Bassa Danze

 



The earliest Italian dance manuscripts are amongst the oldest primary sources of basse danses (or bassa danze, as the Italians called them). Domenico, the earliest Italian dance master wrote a book in 1450 containing a number of basse danze. He was replaced in the 1455 - 1500 period by two of his students, Antonio Cornazano, and Guglielmo Ebreo. Cornazano wrote one fairly extensive text, which contains a number of dances in a similar style to (or copied from) Domenico. Guglielmo Ebreo wrote a much larger number (8, possibly more), smaller texts, of which the first one (fonds it. 973) is considered the main source, with the smaller volumes containing mostly dances extracted from it, or alterations to dances contained in it.

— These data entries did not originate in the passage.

# Output of a DFT surrogate (not first-principles results)

At the ML-r2SCAN level, Hf2BiP [P63/mmc] shows a wavelength (dip in reflectance) of 503 nm. According to ML-r2SCAN, SnPb2 [#64] has a wavelength (dip in reflectance) of 549 nm. At the ML-r2SCAN level, Ti6Fe5Ru [#71] shows a wavelength (dip in reflectance) of 473 nm. According to ML-r2SCAN, SrCaLa2Ir [#123] has a wavelength (dip in reflectance) of 472 nm. At the ML-r2SCAN level, Sc8Al3Zn16InSi4 [#164] shows a wavelength (dip in reflectance) of 468 nm. At the ML-r2SCAN level, RhIr2Ga8 [#12] shows a wavelength (dip in reflectance) of 520 nm. According to ML-r2SCAN, ZrVN [#129] has a wavelength (dip in reflectance) of 527 nm. According to ML-r2SCAN, SrCa6Sc5Pt2 [Immm] has a wavelength (dip in reflectance) of 439 nm.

Within ML-HSE06, F₂O₉Pb₂Ti₄ (C2/m, no. 12) is found to have an ε_∞ of 5.02. the junction between β-AlGa₀.₅In₀.₅O₃ and β-Al₁.₂₅In₀.₂₅Ga₀.₅O₃, coherently strained to (001)-oriented β-Ga₂O₃ was studied in an ML model of a dielectric-dependent hybrid+SOC (remark: this method failed a lab check), where its E_c(β-Al₁.₂₅In₀.₂₅Ga₀.₅O₃) - E_c(β-AlIn₀.₅Ga₀.₅O₃) equals 0.53 eV. Within ML-r2SCAN+U, the (011) surface plane of Ba₂Cl₂NiO₁₀Te₄ (P1̄, no. 2) (from the bulk band edges) is found to have a valence band maximum below the vacuum level of 6.29 eV. Within ML-r²SCAN, the (010) surface plane of GdO₇SbScY (P1̄, no. 2) is found to have a valence band maximum below the vacuum level of 6.03 eV.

crystal; symmetry; functional; bulk elastic modulus [GPa]
Be4AsSbI2; Cm; ML-r2SCAN+rVV10; 45.8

Guglielmo also wrote a manuscript under the name of "Giovanni Ambrosio". It has only recently been established that the two people (Guglielmo and Ambrosio) were the same, and it was thought for a long time that Ambrosio's work was a plagiarism of Guglielmo's. The confusion was partially caused by Guglielmo moving to Florence, changing his name, and converting from Judaism to Christianity at the same time.1

By Guglielmo's time as a dance master, the basse danze was starting to die out, and was being replaced (in Italy) by balli (elsewhere in Europe it was being replaced by the Pavane). The earliest manuscripts (Domenico, Cornazano) list more basse danze than balli, and the balli that they do list are quite simple. Guglielmo lists at least as many balli as basse danze, and by the time of Cesare Negri and Caroso (1580 - 1620), the basse danze had disappeared, to be replaced by a number of quite complex balli, containing long and difficult step sequences.

Even the earliest basse danze in Italy were meant as much for performance in front of an audience (often consisting of visiting Spanish dignitaries), as for dancing. The balli were meant almost exclusively as production pieces, and by the time of Negri and Caroso dancing as a form of entertainment was more common than it had been several hundred years earlier when dancing was (probably) almost exclusively done for fun.

The simplest of the Italian basse danze (eg: La Spagna, Reale) were as simple, if not simpler, than the Burgundian and French basse danses, although they had a very different feel to them. The more complex of the basse danze only appear minimally different from the early balli, and have many more step types than the French and Burgundian dances.

When learning these dances for the first time, or teaching them to a group, it is probably better to learn them in the order that they are presented here. La Spagna and Reale may seem short and simple in comparison to the other dances in this book, but they do provide a good lesson in how the basic steps were done, and give the dancers a better understanding of how the dances of the period were done. The more complex basse danze presented here (Corona, Pietosa, Caterva, Patienza) are best learned after already gaining this background.

 


1Probably not directly for reasons of religious persecution or prejudice, but more because the order of Knighthood that he hoped to join (and was granted admission to, like Domenico), was only open to Christians. Guglielmo obviously idolised Domenico, and wanted to emulate his feats as closely as possible in all matters.